Engineered swift equilibration for arbitrary geometries

TL;DR

This paper extends engineered swift equilibration (ESE) protocols to complex, curved configuration spaces, enabling rapid control of equilibrium distributions in a broad range of overdamped Brownian systems beyond simple geometries.

Contribution

We generalize ESE protocols to arbitrary curved configuration spaces, allowing precise control of distributions in complex systems previously inaccessible to existing methods.

Findings

Extended ESE to curved geometries.

Demonstrated control in non-Euclidean spaces.

Applicable to diverse experimental setups.

Abstract

Engineered swift equilibration (ESE) is a class of driving protocols that enforce an equilibrium distribution with respect to external control parameters at the beginning and end of rapid state transformations of open, classical non-equilibrium systems.
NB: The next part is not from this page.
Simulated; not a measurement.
{"material": "amorphous B₇₇C₁₂Si₆N₅ at 1.938 g/cm³", "nominal_atomic_percent": {"B": 77.0, "C": 12.0, "N": 5.0, "Si": 6.0}, "how_its_cells_were_made": "Learned potentials (NEPs) cooled 6 melts of about 100 atoms (starting temperature 2600 to 2900 K) at 5.8 to 6.4 K/ps, at the stated density. Of several coolings of each, the amorphous one of lowest energy was annealed by the learned potential PET-MAD. The amorphous ones were 6 from NEP89. VASP, in r²SCAN+rVV10 without spin, then relaxed each glass's atoms at 0 K. Springs hindered gas molecules from forming while it was hot. The density is an input. So fast a quench leaves far more dangling bonds than a real film has, and the composition may really crystallise or unmix.", "cell": "Number 4 of 6. One cell's values scatter about the glass's.", "atoms_in_the_cell": {"B": 77, "C": 12, "N": 5, "Si": 6}, "structure": {"method": "A learned potential's quench, last relaxed in r²SCAN+rVV10 by our DFT code.", "cubic_cell_side_angstrom": 10.135, "positions_angstrom": {"B": [[4.23, 1.74, 6.46], [3.29, 7.31, 8.31], [5.3, 4.47, 2.94], [9.44, 2.35, 9.24], [8.24, 0.17, 0.26], [1.67, 9.62, 7.89], [2.96, 8.97, 2.99], [4.47, 2.1, 0.48], [5.76, 4.34, 1.27], [9.67, 1.45, 7.75], [9.9, 0.59, 9.78], [7.12, 8.87, 0.15], [6.3, 8.93, 8.92], [1.61, 6.64, 8.35], [4.57, 6.09, 7.93], [6.91, 1.07, 7.72], [0.53, 3.51, 6.35], [2.44, 4.35, 3.9], [1.11, 0.5, 2.43], [0.92, 0.78, 5.48], [5.52, 1.8, 1.95], [2.98, 3.75, 7.86], [6.15, 2.8, 0.56], [5.33, 2.0, 4.95], [5.59, 9.34, 5.91], [7.13, 10.08, 6.32], [3.2, 3.35, 1.05], [3.79, 8.54, 9.6], [5.02, 2.76, 3.36], [0.4, 2.28, 0.48], [2.06, 8.06, 7.15], [7.06, 1.72, 5.93], [0.56, 8.22, 8.18], [2.88, 0.79, 2.73], [4.35, 10.04, 6.92], [2.27, 4.22, 6.15], [2.83, 2.41, 9.31], [5.43, 3.38, 6.16], [1.45, 2.03, 6.91], [7.17, 6.11, 4.45], [8.71, 2.18, 5.92], [9.58, 0.54, 6.27], [4.48, 0.39, 5.18], [4.71, 3.91, 0.03], [3.26, 6.53, 1.52], [2.21, 9.01, 0.45], [3.32, 9.06, 7.87], [2.15, 9.54, 5.07], [5.39, 8.76, 0.16], [5.94, 9.76, 7.6], [2.64, 7.22, 0.02], [1.85, 1.14, 4.12], [5.98, 7.69, 6.01], [9.06, 2.6, 1.37], [8.25, 1.16, 8.89], [1.16, 7.87, 9.72], [2.88, 10.03, 9.27], [5.85, 2.35, 7.25], [8.13, 3.12, 2.63], [8.5, 7.95, 5.34], [1.86, 2.58, 5.34], [1.44, 4.81, 7.82], [9.93, 1.03, 1.51], [6.47, 3.3, 2.34], [0.46, 3.12, 8.07], [4.33, 4.58, 8.64], [9.45, 6.71, 4.46], [4.94, 1.13, 8.05], [6.3, 0.5, 4.84], [4.16, 4.96, 1.53], [0.97, 9.57, 9.44], [3.81, 2.1, 2.18], [0.85, 4.9, 3.74], [9.31, 8.69, 7.38], [8.25, 1.18, 1.74], [3.6, 3.76, 2.83], [7.69, 2.03, 0.12]], "C": [[3.86, 1.28, 9.3], [2.11, 9.6, 1.92], [2.9, 2.6, 6.61], [3.27, 10.13, 4.14], [3.26, 7.4, 2.97], [0.94, 0.56, 7.04], [5.21, 6.61, 6.76], [8.57, 9.31, 6.29], [1.81, 3.04, 0.2], [5.75, 5.61, 3.99], [2.98, 5.22, 5.18], [1.71, 3.53, 8.89]], "N": [[7.21, 7.32, 5.32], [2.11, 8.21, 5.62], [0.67, 6.31, 4.1], [9.37, 3.4, 5.65], [8.47, 5.69, 4.11]], "Si": [[4.78, 5.19, 5.51], [2.27, 6.82, 4.55], [9.17, 4.07, 4.0], [6.72, 0.47, 2.86], [5.04, 6.91, 2.96], [6.29, 8.52, 1.89]]}}, "density": {"method": "It's an input.", "g_per_cm3": 1.94}, "pressure": {"method": "The static pressure at that density, in r²SCAN+rVV10 by our DFT code.", "known_error": "It was within 1.5 GPa of VASP's in 19 films. It depends on the quench, and isn't a prediction of a deposited film's stress.", "gpa": -6.1}, "thermal_conductivity": {"method": "Calculated by the harmonic theory of Allen and Feldman, in r²SCAN+rVV10 without spin, by our plane-wave PAW DFT code. That relaxed the cell's atoms again at its volume, to 0.003 eV/Å, and found its force constants by perturbation theory, at 500 eV and the k-point (¼, ¼, ¼). They were interpolated to 4×4×4 wavevectors, with the long-ranged forces of the Born charges. A mode's diffusivity sums its couplings to the others by the heat flux, and we gave that sum's delta function a Gaussian's standard deviation of 2 meV, which is four spacings of the lower half of the modes. The modes have Bose–Einstein statistics, and the structure is frozen at every temperature. Anharmonicity, the long free paths of sound waves, any electrons' heat and a film's interfaces are left out.", "known_error": "It failed its check, and can read far too low. For 17 films of silicon nitride, silicon and carbon at room temperature, it gave a median 0.7 of the measured value, and 0.4 to 1.0 for eight in ten. It told them apart no better than one constant does. Hydrogenated silicon came out at a third of the measured value, and a bulk diamond-like carbon at under a tenth. Three carbon films read 0.8 to 1.5 at room temperature, and 0.4 to 0.9 at 100 K.", "cautions": ["Some of these results are doubtful; see the notes after them."], "at_300_k_w_per_m_k": 1.09, "along_x_y_and_z_at_300_k_w_per_m_k": [1.2, 1.0, 1.06], "by_temperature_w_per_m_k": {"100 K": 0.35, "150 K": 0.592, "200 K": 0.8, "250 K": 0.962, "300 K": 1.09, "400 K": 1.25, "500 K": 1.35, "600 K": 1.41}, "notes_on_the_results": {"cautions": ["In this cell, halving or doubling the Gaussian changes the value at 100 K by 21%."]}}, "dielectric_response": {"method": "Perturbation theory in r²SCAN+rVV10 by our DFT code, on a shifted 2×2×2 mesh, with the ions' part from the harmonic modes at Γ. One soft mode can dominate that part in a cell.", "known_error": "These weren't checked against measurements, and defect levels in a quenched cell's gap can inflate them. In 16 cells the electronic constant was a median 7% above that of a method in VASP, and the static one 11%.", "electronic_dielectric_constant": 9.36, "static_dielectric_constant": 11.9, "mean_born_charges_e": {"B": 0.24, "C": -1.64, "N": -2.49, "Si": 2.23}}, "notes_on_the_results": {"remarks": ["The cells that count have small voids, as 3% of their volume lies over 2.5 Å from any atom."]}, "run_times": ["r²SCAN+rVV10 relaxation, perturbation theory with a field and Allen–Feldman sums in our DFT code (100 atoms): 511 s on 16 vCPUs (AMD EPYC)."]}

ESE protocols have previously been derived and experimentally realized for Brownian particles in simple, one-dimensional, time-varying trapping potentials; one recent study considered ESE in two-dimensional Euclidean configuration space. Here we extend the ESE framework to generic, overdamped Brownian systems in arbitrary curved configuration space and illustrate our results with specific examples not amenable to previous techniques. Our approach may be used to impose the necessary dynamics to control the full temporal configurational distribution in a wide variety of experimentally realizable settings.